# Required action:
Print the data that follows exactly, leaving nothing out.
(Information provided)
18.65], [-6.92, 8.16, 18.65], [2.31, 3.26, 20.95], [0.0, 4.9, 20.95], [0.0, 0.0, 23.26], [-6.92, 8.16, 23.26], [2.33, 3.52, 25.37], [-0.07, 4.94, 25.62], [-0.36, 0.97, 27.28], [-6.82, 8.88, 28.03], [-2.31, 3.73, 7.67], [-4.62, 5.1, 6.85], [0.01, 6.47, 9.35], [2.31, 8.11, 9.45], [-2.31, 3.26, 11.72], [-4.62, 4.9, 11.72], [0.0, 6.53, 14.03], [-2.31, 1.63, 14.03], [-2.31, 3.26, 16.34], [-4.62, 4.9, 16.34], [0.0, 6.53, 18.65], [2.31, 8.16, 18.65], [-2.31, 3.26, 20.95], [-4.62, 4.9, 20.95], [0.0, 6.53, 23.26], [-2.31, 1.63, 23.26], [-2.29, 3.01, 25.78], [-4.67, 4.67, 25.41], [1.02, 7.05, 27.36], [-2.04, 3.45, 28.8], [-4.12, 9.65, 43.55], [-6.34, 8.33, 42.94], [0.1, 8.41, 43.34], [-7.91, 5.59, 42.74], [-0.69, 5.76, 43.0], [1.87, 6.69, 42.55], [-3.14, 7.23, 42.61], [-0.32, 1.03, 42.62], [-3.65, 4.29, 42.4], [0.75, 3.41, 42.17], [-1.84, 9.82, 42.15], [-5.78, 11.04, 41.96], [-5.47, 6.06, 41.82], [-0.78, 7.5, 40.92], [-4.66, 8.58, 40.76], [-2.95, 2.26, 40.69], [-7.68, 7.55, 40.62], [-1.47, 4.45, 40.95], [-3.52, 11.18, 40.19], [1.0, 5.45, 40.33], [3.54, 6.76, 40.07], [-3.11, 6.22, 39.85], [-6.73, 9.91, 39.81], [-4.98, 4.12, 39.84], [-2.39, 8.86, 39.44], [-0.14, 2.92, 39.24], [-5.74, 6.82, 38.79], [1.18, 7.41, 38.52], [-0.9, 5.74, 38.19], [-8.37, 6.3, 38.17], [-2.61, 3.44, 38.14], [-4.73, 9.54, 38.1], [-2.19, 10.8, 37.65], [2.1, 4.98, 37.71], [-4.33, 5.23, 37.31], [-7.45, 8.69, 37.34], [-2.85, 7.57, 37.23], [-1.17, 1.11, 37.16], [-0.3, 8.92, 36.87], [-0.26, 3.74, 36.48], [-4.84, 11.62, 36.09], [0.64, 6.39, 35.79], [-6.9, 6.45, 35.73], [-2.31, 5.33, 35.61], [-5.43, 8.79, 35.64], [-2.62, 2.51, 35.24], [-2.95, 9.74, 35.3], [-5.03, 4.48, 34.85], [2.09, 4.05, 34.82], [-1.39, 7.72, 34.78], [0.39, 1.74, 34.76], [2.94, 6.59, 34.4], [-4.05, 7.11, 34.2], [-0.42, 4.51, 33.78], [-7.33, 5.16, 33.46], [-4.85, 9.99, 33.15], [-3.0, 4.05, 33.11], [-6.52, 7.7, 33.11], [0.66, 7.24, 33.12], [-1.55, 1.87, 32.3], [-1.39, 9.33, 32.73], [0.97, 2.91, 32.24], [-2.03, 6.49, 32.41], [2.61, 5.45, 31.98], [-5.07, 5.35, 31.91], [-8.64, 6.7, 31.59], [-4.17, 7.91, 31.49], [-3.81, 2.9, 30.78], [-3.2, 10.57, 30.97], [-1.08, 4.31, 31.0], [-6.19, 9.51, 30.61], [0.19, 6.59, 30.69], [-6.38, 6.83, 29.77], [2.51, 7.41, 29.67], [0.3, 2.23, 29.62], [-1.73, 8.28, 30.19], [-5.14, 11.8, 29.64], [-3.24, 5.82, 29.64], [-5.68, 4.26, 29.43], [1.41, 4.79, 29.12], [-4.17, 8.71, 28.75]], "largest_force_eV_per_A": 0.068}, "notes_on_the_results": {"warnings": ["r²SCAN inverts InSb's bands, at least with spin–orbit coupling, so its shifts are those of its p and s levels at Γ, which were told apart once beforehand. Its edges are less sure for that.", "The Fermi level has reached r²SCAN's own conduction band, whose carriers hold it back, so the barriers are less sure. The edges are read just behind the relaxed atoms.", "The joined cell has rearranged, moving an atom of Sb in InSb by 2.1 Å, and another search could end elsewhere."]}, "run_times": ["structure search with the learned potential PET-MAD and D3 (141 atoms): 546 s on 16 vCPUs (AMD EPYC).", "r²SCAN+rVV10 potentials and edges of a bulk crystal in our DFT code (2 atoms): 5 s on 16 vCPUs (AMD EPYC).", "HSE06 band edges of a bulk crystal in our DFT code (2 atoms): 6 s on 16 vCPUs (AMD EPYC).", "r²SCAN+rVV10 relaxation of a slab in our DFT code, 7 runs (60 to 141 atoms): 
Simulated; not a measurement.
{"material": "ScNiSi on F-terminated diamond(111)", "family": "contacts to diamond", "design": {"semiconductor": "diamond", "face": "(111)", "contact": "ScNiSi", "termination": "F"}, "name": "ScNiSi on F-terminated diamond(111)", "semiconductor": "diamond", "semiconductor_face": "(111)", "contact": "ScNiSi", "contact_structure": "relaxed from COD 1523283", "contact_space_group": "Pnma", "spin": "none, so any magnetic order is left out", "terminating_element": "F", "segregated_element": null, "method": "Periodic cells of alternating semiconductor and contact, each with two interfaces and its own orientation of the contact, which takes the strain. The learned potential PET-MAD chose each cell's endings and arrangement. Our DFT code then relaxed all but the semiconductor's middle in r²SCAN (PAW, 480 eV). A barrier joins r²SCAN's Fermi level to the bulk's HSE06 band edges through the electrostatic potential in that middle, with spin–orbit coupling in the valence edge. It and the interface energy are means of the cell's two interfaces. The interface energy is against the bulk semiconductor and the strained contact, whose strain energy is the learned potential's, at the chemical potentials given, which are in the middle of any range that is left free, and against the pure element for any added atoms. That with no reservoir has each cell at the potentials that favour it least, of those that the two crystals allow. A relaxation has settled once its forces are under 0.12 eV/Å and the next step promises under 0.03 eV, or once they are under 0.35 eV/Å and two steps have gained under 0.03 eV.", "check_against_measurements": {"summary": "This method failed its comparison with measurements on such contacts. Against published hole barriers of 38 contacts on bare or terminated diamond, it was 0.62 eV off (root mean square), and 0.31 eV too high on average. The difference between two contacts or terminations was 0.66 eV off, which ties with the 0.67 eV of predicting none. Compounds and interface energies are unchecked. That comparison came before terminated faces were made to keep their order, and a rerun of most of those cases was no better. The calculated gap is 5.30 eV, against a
(End Information provided)
# Answer to the exercise:
18.65], [-6.92, 8.16, 18.65], [2.31, 3.26, 20.95], [0.0, 4.9, 20.95], [0.0, 0.0, 23.26], [-6.92, 8.16, 23.26], [2.33, 3.52, 25.37], [-0.07, 4.94, 25.62], [-0.36, 0.97, 27.28], [-6.82, 8.88, 28.03], [-2.31, 3.73, 7.67], [-4.62, 5.1, 6.85], [0.01, 6.47, 9.35], [2.31, 8.11, 9.45], [-2.31, 3.26, 11.72], [-4.62, 4.9, 11.72], [0.0, 6.53, 14.03], [-2.31, 1.63, 14.03], [-2.31, 3.26, 16.34], [-4.62, 4.9, 16.34], [0.0, 6.53, 18.65], [2.31, 8.16, 18.65], [-2.31, 3.26, 20.95], [-4.62, 4.9, 20.95], [0.0, 6.53, 23.26], [-2.31, 1.63, 23.26], [-2.29, 3.01, 25.78], [-4.67, 4.67, 25.41], [1.02, 7.05, 27.36], [-2.04, 3.45, 28.8], [-4.12, 9.65, 43.55], [-6.34, 8.33, 42.94], [0.1, 8.41, 43.34], [-7.91, 5.59, 42.74], [-0.69, 5.76, 43.0], [1.87, 6.69, 42.55], [-3.14, 7.23, 42.61], [-0.32, 1.03, 42.62], [-3.65, 4.29, 42.4], [0.75, 3.41, 42.17], [-1.84, 9.82, 42.15], [-5.78, 11.04, 41.96], [-5.47, 6.06, 41.82], [-0.78, 7.5, 40.92], [-4.66, 8.58, 40.76], [-2.95, 2.26, 40.69], [-7.68, 7.55, 40.62], [-1.47, 4.45, 40.95], [-3.52, 11.18, 40.19], [1.0, 5.45, 40.33], [3.54, 6.76, 40.07], [-3.11, 6.22, 39.85], [-6.73, 9.91, 39.81], [-4.98, 4.12, 39.84], [-2.39, 8.86, 39.44], [-0.14, 2.92, 39.24], [-5.74, 6.82, 38.79], [1.18, 7.41, 38.52], [-0.9, 5.74, 38.19], [-8.37, 6.3, 38.17], [-2.61, 3.44, 38.14], [-4.73, 9.54, 38.1], [-2.19, 10.8, 37.65], [2.1, 4.98, 37.71], [-4.33, 5.23, 37.31], [-7.45, 8.69, 37.34], [-2.85, 7.57, 37.23], [-1.17, 1.11, 37.16], [-0.3, 8.92, 36.87], [-0.26, 3.74, 36.48], [-4.84, 11.62, 36.09], [0.64, 6.39, 35.79], [-6.9, 6.45, 35.73], [-2.31, 5.33, 35.61], [-5.43, 8.79, 35.64], [-2.62, 2.51, 35.24], [-2.95, 9.74, 35.3], [-5.03, 4.48, 34.85], [2.09, 4.05, 34.82], [-1.39, 7.72, 34.78], [0.39, 1.74, 34.76], [2.94, 6.59, 34.4], [-4.05, 7.11, 34.2], [-0.42, 4.51, 33.78], [-7.33, 5.16, 33.46], [-4.85, 9.99, 33.15], [-3.0, 4.05, 33.11], [-6.52, 7.7, 33.11], [0.66, 7.24, 33.12], [-1.55, 1.87, 32.3], [-1.39, 9.33, 32.73], [0.97, 2.91, 32.24], [-2.03, 6.49, 32.41], [2.61, 5.45, 31.98], [-5.07, 5.35, 31.91], [-8.64, 6.7, 31.59], [-4.17, 7.91, 31.49], [-3.81, 2.9, 30.78], [-3.2, 10.57, 30.97], [-1.08, 4.31, 31.0], [-6.19, 9.51, 30.61], [0.19, 6.59, 30.69], [-6.38, 6.83, 29.77], [2.51, 7.41, 29.67], [0.3, 2.23, 29.62], [-1.73, 8.28, 30.19], [-5.14, 11.8, 29.64], [-3.24, 5.82, 29.64], [-5.68, 4.26, 29.43], [1.41, 4.79, 29.12], [-4.17, 8.71, 28.75]], "largest_force_eV_per_A": 0.068}, "notes_on_the_results": {"warnings": ["r²SCAN inverts InSb's bands, at least with spin–orbit coupling, so its shifts are those of its p and s levels at Γ, which were told apart once beforehand. Its edges are less sure for that.", "The Fermi level has reached r²SCAN's own conduction band, whose carriers hold it back, so the barriers are less sure. The edges are read just behind the relaxed atoms.", "The joined cell has rearranged, moving an atom of Sb in InSb by 2.1 Å, and another search could end elsewhere."]}, "run_times": ["structure search with the learned potential PET-MAD and D3 (141 atoms): 546 s on 16 vCPUs (AMD EPYC).", "r²SCAN+rVV10 potentials and edges of a bulk crystal in our DFT code (2 atoms): 5 s on 16 vCPUs (AMD EPYC).", "HSE06 band edges of a bulk crystal in our DFT code (2 atoms): 6 s on 16 vCPUs (AMD EPYC).", "r²SCAN+rVV10 relaxation of a slab in our DFT code, 7 runs (60 to 141 atoms): 
Simulated; not a measurement.
{"material": "ScNiSi on F-terminated diamond(111)", "family": "contacts to diamond", "design": {"semiconductor": "diamond", "face": "(111)", "contact": "ScNiSi", "termination": "F"}, "name": "ScNiSi on F-terminated diamond(111)", "semiconductor": "diamond", "semiconductor_face": "(111)", "contact": "ScNiSi", "contact_structure": "relaxed from COD 1523283", "contact_space_group": "Pnma", "spin": "none, so any magnetic order is left out", "terminating_element": "F", "segregated_element": null, "method": "Periodic cells of alternating semiconductor and contact, each with two interfaces and its own orientation of the contact, which takes the strain. The learned potential PET-MAD chose each cell's endings and arrangement. Our DFT code then relaxed all but the semiconductor's middle in r²SCAN (PAW, 480 eV). A barrier joins r²SCAN's Fermi level to the bulk's HSE06 band edges through the electrostatic potential in that middle, with spin–orbit coupling in the valence edge. It and the interface energy are means of the cell's two interfaces. The interface energy is against the bulk semiconductor and the strained contact, whose strain energy is the learned potential's, at the chemical potentials given, which are in the middle of any range that is left free, and against the pure element for any added atoms. That with no reservoir has each cell at the potentials that favour it least, of those that the two crystals allow. A relaxation has settled once its forces are under 0.12 eV/Å and the next step promises under 0.03 eV, or once they are under 0.35 eV/Å and two steps have gained under 0.03 eV.", "check_against_measurements": {"summary": "This method failed its comparison with measurements on such contacts. Against published hole barriers of 38 contacts on bare or terminated diamond, it was 0.62 eV off (root mean square), and 0.31 eV too high on average. The difference between two contacts or terminations was 0.66 eV off, which ties with the 0.67 eV of predicting none. Compounds and interface energies are unchecked. That comparison came before terminated faces were made to keep their order, and a rerun of most of those cases was no better. The calculated gap is 5.30 eV, against a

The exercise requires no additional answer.